I am not designing a job scheduler for MPI cluster.
I want to design an application program that can distribute computing
tasks on a cluster.
For example, I need to solve a big problem, which can be divided into
multiple small tasks.
These small tasks can be done independently on different nodes. So,
when they are done,
they return their results to one node, which combine their results
into a solution for the big problem.
Right now, the big problem has been programmed with C++. It is a
sequential algorithm.
I need to design a task/job scheduler that can do the above schduling
on cluster system so that the
small tasks can be run in parallel.
In this way, we can improve the performance of the sequential
algorithm.
So today you have one computer running one big sequential job?

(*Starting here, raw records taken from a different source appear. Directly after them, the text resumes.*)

rutile-type PdF2 (P42/mnm), started as rutile
functional: LDA (VWN)
DOS within ~0.2 eV of E_F: 0.846 states/eV per atom

IrAg7 (Fm-3m), at 9 GPa
functional: HLE17
DOS within ~0.2 eV of E_F: 0.288 states/eV per atom

AlCo3 (Pm-3m), -1.5% biaxial strain in the (001) plane
functional: HLE17
DOS within ~0.2 eV of E_F: 0.607 states/eV per atom
Fermi velocity averaged over the Fermi surface: 3.074 10⁵ m/s
degree of spin polarisation around E_F: -45.81 %
largest on-site spin moment: 1.465 μ_B

BaSrIrMg (R3m), +2.4% biaxial strain in the (0001) plane, other dimensions held
functional: DFT-r2SCAN
DOS within ~0.2 eV of E_F: 0.718 states/eV per atom
strain energy: 10.23 meV/atom
average of the two in-plane principal stresses (tension taken as positive): 1.814 GPa

LaIrPb2 (Cmcm)
functional: BEEF-vdW
DOS within ~0.2 eV of E_F: 0.588 states/eV per atom

Co2PtPd (P4/nmm)
functional: DFT (LDA)
DOS within ~0.2 eV of E_F: 0.968 states/eV per atom
degree of spin polarisation around E_F: -54.17 %
G_Hill: 120.8 GPa
VRH-averaged elastic modulus E: 313.5 GPa
C11: 470.2 GPa
C12: 118.1 GPa

FePdAl2 (P4/mmm)
functional: DFT-PBEsol
DOS within ~0.2 eV of E_F: 0.292 states/eV per atom
Fermi velocity averaged over the Fermi surface: 4.750 10⁵ m/s
G_Hill: 102.2 GPa
VRH-averaged elastic modulus E: 258.5 GPa
C11: 293.6 GPa
C12: 133.1 GPa

Nb5Pb (Cmmm), +0.5% biaxial strain in the (010) plane
functional: r²SCAN+SOC
DOS within ~0.2 eV of E_F: 0.789 states/eV per atom

NbV5 (P-3m1), +2% uniaxial strain along [0001]
functional: DFT-HSE06
DOS within ~0.2 eV of E_F: 1.130 states/eV per atom

Ga3BN3As (Cm), at 9 GPa
functional: WC
DOS within ~0.2 eV of E_F: 0.107 states/eV per atom

CsNbCl3 (P63/mmc), on the lattice of CsVCl3
functional: DFT-PBEsol
remark: doubtful: the k-mesh, or the interpolation on it, may be too coarse
DOS within ~0.2 eV of E_F: 0.607 states/eV per atom

Ce2N2Cl5 (Cmmm)
functional: DFT (LDA)
DOS within ~0.2 eV of E_F: 1.253 states/eV per atom

Ni5PdIn2 (I4/mmm)
functional: optB88-vdW
DOS within ~0.2 eV of E_F: 1.027 states/eV per atom
degree of spin polarisation around E_F: -45.95 %
largest on-site spin moment: 0.276 μ_B

ZnO2 (I41/amd)
functional: TPSS
DOS within ~0.2 eV of E_F: 0.844 states/eV per atom

ZrSiGe2 (Pmm2)
functional: DFT-HSE06
DOS within ~0.2 eV of E_F: 0.090 states/eV per atom

Mo2S3 (P21/m), +1.5% biaxial strain in the (001) plane
functional: AM05
remark: doubtful: the average over energy may be far from the value at the Fermi level itself, and can even change the other way
DOS within ~0.2 eV of E_F: 0.443 states/eV per atom

Sr2Ni2GeSi (P4mm)
functional: DFT-PBEsol
DOS within ~0.2 eV of E_F: 0.660 states/eV per atom

Ni5Cu (P-6m2), +0.75% biaxial strain in the (0001) plane
functional: vdW-DF2
DOS within ~0.2 eV of E_F: 1.709 states/eV per atom
degree of spin polarisation around E_F: -76.77 %
largest on-site spin moment: 0.582 μ_B

Sr2MgAl3 (Cm)
functional: DFT-PBEsol
DOS within ~0.2 eV of E_F: 0.489 states/eV per atom

Hf3TaP4 (P3m1), on the lattice of Hf3ZrP4
functional: DFT-r2SCAN
DOS within ~0.2 eV of E_F: 0.334 states/eV per atom

Sn2GeSiP4 (I-4)
functional: SCAN+rVV10
DOS within ~0.2 eV of E_F: 0.143 states/eV per atom

CsCl-type CdO
functional: r²SCAN+D3(BJ)
DOS within ~0.2 eV of E_F: 0.262 states/eV per atom
Fermi velocity averaged over the Fermi surface: 1.505 10⁵ m/s

ZrHfSiGe (Pmmm), on the lattice of ZrTiSiGe
functional: rev-vdW-DF2
DOS within ~0.2 eV of E_F: 0.410 states/eV per atom
Fermi velocity averaged over the Fermi surface: 4.540 10⁵ m/s

MnP-type MoAs (Pnma), +1% biaxial strain in the (001) plane
functional: DFT-r2SCAN
DOS within ~0.2 eV of E_F: 0.556 states/eV per atom
strain energy: 2.438 meV/atom
average of the two in-plane principal stresses (tension taken as positive): 2.247 GPa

DFT results

YTaN2O (Pmc21) was studied in vdW-DF-C09 (remark: doubtful: it includes the strain energy of another functional's geometry), where its enthalpy of formation equals -2.40 eV/atom.

Within DFT-r2SCAN, epsilon-Ag3Sn (Pmmn) is found to have an enthalpy of formation of 0.02 eV/atom. When it is measured, the formation enthalpy is -0.0435 eV/atom (298 K).

Within r2SCAN+D3(BJ), Ag2CdGeTe3S (P1) (remark: doubtful: it includes the strain energy of another functional's geometry) is found to have an enthalpy of formation of -0.23 eV/atom.

Within DFT-PBEsol, ZnHg2In3P3S3 (Cm) is found to have an enthalpy of formation of -0.30 eV/atom.

Within rMS-RPBEl, Hf6PtTe2 (P-62m) (remark: doubtful: it includes the strain energy of another functional's geometry) is found to have an enthalpy of formation of -0.63 eV/atom.

Within DFT-PBEsol, Ti2WMoC4 (R3m) is found to have an enthalpy of formation of -0.47 eV/atom.

Within r2SCAN+rVV10, Rh2NiZn3 (P-3m1) is found to have an enthalpy of formation of -0.39 eV/atom.

Within r2SCAN+D3(BJ), a two-dimensional crystal of digallium pentatelluride (Cmc21) (1L) is found to have an enthalpy of formation of -0.19 eV/atom.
First-principles data

| Formula | Symmetry | Theory | net magnetization [μB per atom] |
|---|---|---|---|
| ordered Ba₀.₅Ca₀.₅As | P6̄2m | r²SCAN+rVV10 | 0.00 |
| SrMgIn4P4 | R-3m | DFT (PBE) | 0.00 |
| Cs5KAs2 | P4/mmm | r²SCAN+rVV10 | 0.00 |
| HfGe | Cmcm | DFT (PBEsol) | 0.00 |
| LaB₂C₄ | Cmmm | r2SCAN meta-GGA | 0.00 |
| SrIrGe₂ | Cmcm | r2SCAN meta-GGA | 0.00 |
| Li₂OsGa₂ | R3̄m | r2SCAN meta-GGA | 0.00 |
| YPt | Cmcm | r2SCAN meta-GGA | 0.00 |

Simulation summary

AlMo2TiC2 MAX phase, rhenium replacing molybdenum (Re(Mo)), site fraction 1/16 / r2SCAN+SOC (remark: doubtful: it includes the strain energy of another functional's geometry) / substitutional energy: 0.51 eV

First-principles data

formula, symmetry, system, experiment, functional, volume per atom [Å^3/atom]
ordered In0.5Ga1.5O3, Cm, -, -, PBE, 11.8
AlCuNiRu, F-43m, -, -, PBE, 12.7
BeO, P42/mnm, -1% biaxial strain in the (001) plane, unstrained BeO (P42/mnm): volume = 6.97 Å³/atom (diffraction), PBEsol, 7.1
Fe3Ni2, C2/m, [001] axis strained uniaxially by -2.25%, -, PBE, 11.3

Within r²SCAN+rVV10, GeTe₂ (I4̄2d) is found to have a ΔE_f of 0.0 eV atom⁻¹.
InZr₃N₂ (P6₃/mmc) was studied in DFT (PBEsol), where its ΔE_f equals -1.4 eV atom⁻¹.
Within PBE0, CaGe(PO4)2 (C2/c) is found to have a ΔE_f of -2.4 eV atom⁻¹.
AlAsO₃ (R3̄) was studied in r²SCAN+D4, where its ΔE_f equals -2.3 eV atom⁻¹.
HSE06-D3(BJ)//r2SCAN+rVV10 predicts that the reaction O-H* + SiMe3(NMe2) → O-SiMe3* + HNMe2 (first ligand exchange) on a-InGaZnO4 surface, OH coverage 6.9 nm⁻² (1.16 nm² cell) (remark: r2SCAN+rVV10 missed its lab check on barriers; one patch of a glass that a learned potential made) has an energy barrier measured from the adsorbed state of 0.70 eV, a transition state energy with respect to the isolated reactants of -0.37 eV, a reverse barrier from the adsorbed products of 1.20 eV and a ΔE‡_overall, largest rise from any state to a subsequent one, desorption step included of 0.70 eV.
Task: estimate the PBEsol on r²SCAN geometries result for the (111) ISF in ZnTe (space group F-43m) (with 10×10²⁰ free holes per cm³) (remark: not checked against measurements).
Answer: fault energy 22.0 mJ/m²

Task: estimate the transition-state theory on HSE06-D3(BJ)//r²SCAN+rVV10 result for H2 adsorbed on a full inhibitor layer of benzotriazole (bound by benzotriazole + OH* → C6H4N3* + H2O; 2.1 per nm²) on amorphous SiO2 surface with an OH density of 4.1 nm⁻² (1.45 nm² cell) (remark: r2SCAN+rVV10 missed its lab check on layers' densities and losses; one patch of a glass that a learned potential made; the slab has a lower form).
Answer: log10 of the rate constant of molecular desorption in s⁻¹ (150 °C) 12.1, log10 of the rate constant of molecular desorption in s⁻¹ (250 °C) 12.1, log10 of the rate constant of molecular desorption in s⁻¹ (350 °C) 12.1 and log10 of the rate constant of molecular desorption in s⁻¹ (450 °C) 12.1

Fixing that by writing your own general-purpose job scheduler
seems like overkill. Perhaps implementing real clustering is overkill,
too.
I can think of a number of techniques from traditional Unix usage,
which do not involve C++ programming.
- If the intermediate results are files, you can make the big program
a Makefile and let the make(1) utility do the full run.
- To use a single multi-CPU machine, run Gnu make as 'make -j' so things
which can be done in parallel are.
- Or use ssh(1) from within the Makefile to spread the work across
a known set of machines.
- Or use a make(1) extended to use multiple machines ("distcc"?)
- If the intermediate results are data streams, you can sometimes use Unix
pipelines, perhaps distributed using ssh:
ssh somewhere generate_data | process_data | process_data_more > result
(This would be off topic, except IMHO helping people to avoid
unneccessary C++ programming is on topic.)
/Jorgen